Uncorrectable error during multiple scrub (raid5 recovery).

Linux Btrfs filesystem development
 help / color / mirror / Atom feed

* Uncorrectable error during multiple scrub (raid5 recovery).
@ 2022-08-14  3:10 Wang Yugui
  2022-08-14  4:46 ` Qu Wenruo
  2022-08-14  5:31 ` Wang Yugui
  0 siblings, 2 replies; 5+ messages in thread
From: Wang Yugui @ 2022-08-14  3:10 UTC (permalink / raw)
  To: linux-btrfs

Hi,

Uncorrectable error during multiple scrub (raid5 recovery).

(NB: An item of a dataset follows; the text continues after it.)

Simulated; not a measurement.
{"formula": "Mg8Rh2Cu", "space_group": "C2/m", "property": "optical response and colour of a metal", "method": {"name": "r²SCAN", "program": "dft", "known_error": "In our tests on 21 metals, its reflectance near 633 nm missed the measured one by 4 percentage points in the median, but by 19 to 28 in copper, TiN and AuAl₂, and in an earlier test by 38 in VN."}, "notes": ["The spectrum is that of independent particles, without local fields or spin–orbit coupling. The free electrons' damping isn't calculated, but taken as 0.1 eV. The transitions between bands are smeared by 0.1 eV, and their lifetimes, which would smooth peaks and dips, are left out.", "A reflectance is a flat surface's at normal incidence, and the colour is that of its mirror reflection in daylight. They and ε are means over polarisations. The film is free-standing and has that mean ε, and the sunlight is AM1.5G. The sphere is far smaller than the wavelength, and a value for a range is a mean over photon energy.", "The lowest plasmon is taken as the first energy at which ε₁ rises through zero with an ε₂ under 2, or under 5 if that zero is sharp. The strongest peak of energy loss can lie far higher. Over 8 eV ε₁ often grazes zero, so the plasmon can be many eV wide, and another zero could have counted. Its energy hasn't been tested against measurement."], "values": {"unscreened_plasma_energy_of_free_electrons_eV": 5.06, "least_unscreened_plasma_energy_over_polarisations_eV": 4.94, "polarisation_of_plasmon_and_onset": "none, as they are those of the mean ε", "lowest_plasmon_eV": 12.57, "interband_onset_eV": null, "reflectance_percent": {"450 nm": 62, "550 nm": 63, "633 nm": 60, "650 nm": 60}, "permittivity_at_633_nm": {"ε1": -6.3, "ε2": 18}, "interband_ε2": {"0.5 eV": 68, "0.75 eV": 57, "1 eV": 33, "1.25 eV": 27, "1.5 eV": 20, "2 eV": 18, "3 eV": 9.5, "5 eV": 3.7}, "plasmonic_quality_−ε1/ε2_at_633_nm": 0.36, "colour_CIELAB": {"L*": 83, "a*": -2, "b*": 0, "C*": 2}, "sunlight_absorbed_by_an_opaque_piece_percent": 31, "daylight_through_a_10_nm_film_percent": 24, "width_of_hyperbolic_range_eV": 0.0, "absorption_of_a_small_sphere_in_water_um2_per_um3": {"400 to 700 nm": 18, "700 to 1350 nm": 4.7}, "mean_interband_ε2_from_800_to_2500_nm": 40}, "structure": {"cell": {"a": 14.217, "b": 4.447, "c": 6.724, "beta": 113.25}, "sites": [["Mg", "4i", 0.117, 0, 0.4493], ["Mg", "4i", 0.1741, 0, 0.9204], ["Mg", "4i", 0.3375, 0, 0.7753], ["Mg", "4i", 0.4642, 0, 0.2642], ["Rh", "4i", 0.2923, 0, 0.3469], ["Cu", "2a", 0, 0, 0]], "relaxed_in": "r²SCAN", "starting_structure": "a calculated one from the Alexandria database"}, "ground_state": {"method": "r²SCAN", "program": "dft", "energy_above_hull_meV_per_atom": 52, "magnetic_order": "none"}, "notes_on_the_results": {"notes": ["The free electrons' plasma energy is 5.06 eV (5.2 along b, 5.0 at 42° from a and 4.9 at 19° from c). With the transitions between bands, the lowest plasmon lies at 12.57 eV, where the mean ε₁ rises through zero and ε₂, with the free electrons' part, is 0.67.", "The mean ε₂ of the transitions between bands is already over 1 at 0.3 eV, the lowest energy that is looked at, so no onset is given. A clear window, in which it stays under 1 just above the plasmon, is looked for only where the plasmon lies under 5 eV.", "At 633 nm, depending on the polarisation, the reflectance runs from 58 to 62%, a contrast of 3 points by the unrounded values.", "The absorption of a small sphere of it in water has no strong, clear peak between 0.5 and 5 eV, but rises to 141 μm² per μm³ by 5 eV. The sphere's plasmon needs ε₁ near −3.5 and a small ε₂."]}, "run_times": {"this_property": ["r²SCAN single point with independent-particle optics (11 atoms, 320 k-points, 80-point k-mesh for the optics, 136 bands, k·p interpolation between the k-points): 45 s on 16 vCPUs (AMD EPYC)."]}}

This reproducer is based on some reproducer [1],
but it seems a new problem, so I open a new thread.

reproducer:

mkfs.btrfs -f -draid5 -mraid1 ${SCRATCH_DEV_POOL}
SCRATCH_DEV_ARRAY=($SCRATCH_DEV_POOL)
mount ${SCRATCH_DEV_ARRAY[0]} $SCRATCH_MNT # -o compress=zstd,noatime

/bin/cp -a /usr/bin $SCRATCH_MNT/
#(OK)dd if=/dev/urandom bs=1M count=1K of=$SCRATCH_MNT/1G.img
du -sh $SCRATCH_MNT

for((i=1;i<=15;++i)); do

	#(OK)umount $SCRATCH_MNT; mount ${SCRATCH_DEV_ARRAY[0]} $SCRATCH_MNT # -o compress=zstd,noatime
	sync; sleep 5; sync; sleep 5; sync; sleep 25;

	# change the device to discard in every loop
	j=$(( i % ${#SCRATCH_DEV_ARRAY[@]} ))
	/usr/sbin/blkdiscard -f ${SCRATCH_DEV_ARRAY[$j]} # --offset 2M

	btrfs scrub start -Bd $SCRATCH_MNT | grep 'summary\|Uncorrectable'

done

This problem will not happen if we change the test data to simpler one.
# about 220M data of '/usr/bin' to single 1G file

This problem will not happen if we clear cache with 'umount; mount'
between multiple loop.
# 'sync; sleep 5; ...' to  'umount; mount'

so it seems that some info in memory is wrong after RAID5 recovery?

[1]
Subject: misc-next and for-next: kernel BUG at fs/btrfs/extent_io.c:2350!
during raid5 recovery
https://lore.kernel.org/linux-btrfs/9dfb0b60-9178-7bbe-6ba1-10d056a7e84c@gmx.com/T/#t

Best Regards
Wang Yugui (wangyugui@e16-tech.com)
2022/08/14

^ permalink raw reply	[flat|nested] 5+ messages in thread

* Re: Uncorrectable error during multiple scrub (raid5 recovery).
  2022-08-14  3:10 Uncorrectable error during multiple scrub (raid5 recovery) Wang Yugui
@ 2022-08-14  4:46 ` Qu Wenruo
  2022-08-14  4:58   ` Wang Yugui
  2022-08-14  5:31 ` Wang Yugui
  1 sibling, 1 reply; 5+ messages in thread
From: Qu Wenruo @ 2022-08-14  4:46 UTC (permalink / raw)
  To: Wang Yugui, linux-btrfs



On 2022/8/14 11:10, Wang Yugui wrote:
> Hi,
>
> Uncorrectable error during multiple scrub (raid5 recovery).
>
> This reproducer is based on some reproducer [1],
> but it seems a new problem, so I open a new thread.
>
> reproducer:
>
> mkfs.btrfs -f -draid5 -mraid1 ${SCRATCH_DEV_POOL}
> SCRATCH_DEV_ARRAY=($SCRATCH_DEV_POOL)
> mount ${SCRATCH_DEV_ARRAY[0]} $SCRATCH_MNT # -o compress=zstd,noatime

Please remove unnecessary comments if it's not explaining anything.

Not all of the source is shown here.